Unilever to buy Solazyme algal oil
Sept. 27, 2013
by Jeff Gelski
SAN FRANCISCO — A commercial supply agreement between Solazyme, Inc. and Unilever will lead to an initial supply of 10,000 tonnes of Solazyme Tailored algal oil, the two companies announced Sept. 25. Back in March 2010, the two companies signed a research and development agreement to develop oil derived from algae for use in soap and other personal care products.
The Tailored algal oil will be produced at a Solazyme Bunge renewable oils facility, which is a joint venture located at Bunge’s Moema sugar mill in Brazil. Customary product validation trials are set for the fourth quarter of 2013. Delivery of the Tailored algal oil is set to begin in early 2014. Unilever expects to purchase the full volume within 12 to 18 months.
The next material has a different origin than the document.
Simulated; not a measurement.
{"formula": "BaCeCuS3", "space_group": "Cmcm", "property": "effective masses", "method": {"name": "r²SCAN+rVV10 without spin–orbit coupling or phonons, as the bare bands' conductivity masses, averaged over each edge's carriers at 300 K", "program": "The DFT code and BoltzTraP2 26.3.1", "known_error": "We have no test on magnets or on bands as narrow as its holes', whose masses depend strongly on the functional, and whose real carriers often hop as small polarons."}, "notes": ["A carrier's mass is the harmonic mean over directions.", "The distance to the next band is the least at one k-point, among the states within 0.1 eV of the edge.", "The masses are averaged over magnetic domains.", "The moments are held in their order, which a real crystal may have lost at 300 K. Another order, even of nearly the same energy, can halve or double a heavy mass.", "Values are capped at 50 mₑ. A heavier mass is only rough, and the interpolation's noise can make it far too light.", "The remaining notes are on the crystal's structure and ground state.", "r²SCAN leaves the 4f electron of trivalent Ce at the Fermi level, which can make an insulator a metal. A partly filled 4f shell has several states in r²SCAN, and a calculation can end in one that is up to 0.1 eV per atom above the lowest.", "Beside the open 4f shell of trivalent Ce, Eu or Yb, the gap in r²SCAN+rVV10 usually opens at the 4f levels, and was 4 to 8 times too narrow in our tests on five oxides.", "r²SCAN+rVV10 can choose the wrong magnetic order, or give one to a crystal that really has none."], "caution": "Some of these results are doubtful; see the notes after them.", "structure": {"cell": {"a": 4.105, "b": 13.39, "c": 10.625}, "sites": [["Ba", "4c", 0, 0.2563, 0.25], ["Ce", "4a", 0, 0, 0], ["Cu", "4c", 0, 0.5329, 0.25], ["S", "4c", 0, 0.9344, 0.25], ["S", "8f", 0, 0.3642, 0.5732]], "relaxed_in": "r²SCAN+rVV10", "starting_structure": "a calculated one from the Open Quantum Materials Database"}, "values": {"electron_mass_mₑ": 0.68, "electron_masses_by_direction_mₑ": {"along a": 0.45, "along b": 0.8, "along c": 1.1}, "electron_density_of_states_mass_mₑ": 0.72, "effective_density_of_conduction_states_at_300_K_per_cm3": 1.5e+19, "distance_to_the_next_conduction_band_of_its_spin_eV": 0.45, "hole_mass_mₑ": "over 50", "hole_masses_by_direction_mₑ": {"along a": "over 50", "along c": "over 50", "along b": "over 50"}, "hole_density_of_states_mass_mₑ": 30, "effective_density_of_valence_states_at_300_K_per_cm3": 4.1e+21, "distance_to_the_next_valence_band_of_its_spin_eV": 0.0}, "ground_state": {"method": "r²SCAN+rVV10", "program": "dft", "energy_above_hull_meV_per_atom": 0, "magnetic_order": "antiferromagnetic", "kind_of_order_is_decided_in_this_method": false}, "notes_on_the_results": {"notes": ["Holes: 98 mₑ along a, 210 along c and 260 along b, with a harmonic mean of 160. Their density-of-states mass, with all bands and valleys, is 30.0 mₑ. At the edge's own wavevector, the next band of its spin lies 0.03 eV lower. Among the states within 0.1 eV of the edge, that vertical distance falls to zero.", "The gap of these bands, 0.22 eV, is well under HSE06's, 2.23, so their edges may be other states than the real ones, or have other shapes.", "The conduction band may be cerium's 4f, which r²SCAN misplaces.", "The magnetic cell is twice as large as the crystal's primitive cell. That folds the bands, so the next band can be the same one, brought from another wavevector.", "The remaining notes are on the crystal's structure and ground state.", "The magnetic order is undecided, since the lowest states are too close to rank with confidence.", "The gap depends on the order: in r²SCAN+rVV10 and on the same k-points, another state, with a net moment of 1.0 μB per formula unit, has a gap that is 0.08 eV narrower."]}, "run_times": {"this_property": ["r²SCAN+rVV10 single point with band energies, 7 runs (24 atoms, 72 k-points, spin-polarised): from 69 s (bands at 28 k-points) to 7.8 min (bands at 320 k-points) on 16 vCPUs, summing to 27 min.", "BoltzTraP2, band interpolation and Boltzmann transport (24 atoms, 8 bands, 353 irreducible k-points): 8 s on 4 vCPUs (Intel Xeon).", "Together these used 7.2 vCPU-hours."]}}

Unilever supplies food, home and personal care products in more than 190 countries. San Francisco-based Solazyme, a renewable oil and bioproducts company, transforms plant-based sugars into oils and food ingredients. Solazyme seeks to commercialize its products into the three markets of chemicals and fuels, nutrition, and skin and personal care.
“Unilever is a global leader in both performance-based consumer packaged goods and sustainability, and this agreement further solidifies their commitment to supply consumers with the best performing and most sustainable products available,” said Jonathan Wolfson, chief executive officer of Solazyme. “Unilever is a highly valued strategic partner that has greatly influenced our ability to scale our tailored oil technology over the past several years. We look forward to the opportunity to build and expand our relationship with Unilever as we take this next step in commercializing the world’s first tailored renewable oil production platform. We expect this to be the first of many supply agreements with Unilever.”
David Blanchard, chief category R.&D. officer for Unilever, said, “We believe that Solazyme’s tailored oil technology can provide sustainable competitive advantage across many categories and brands, and we view this agreement as just the beginning of the commercial phase of our relationship.”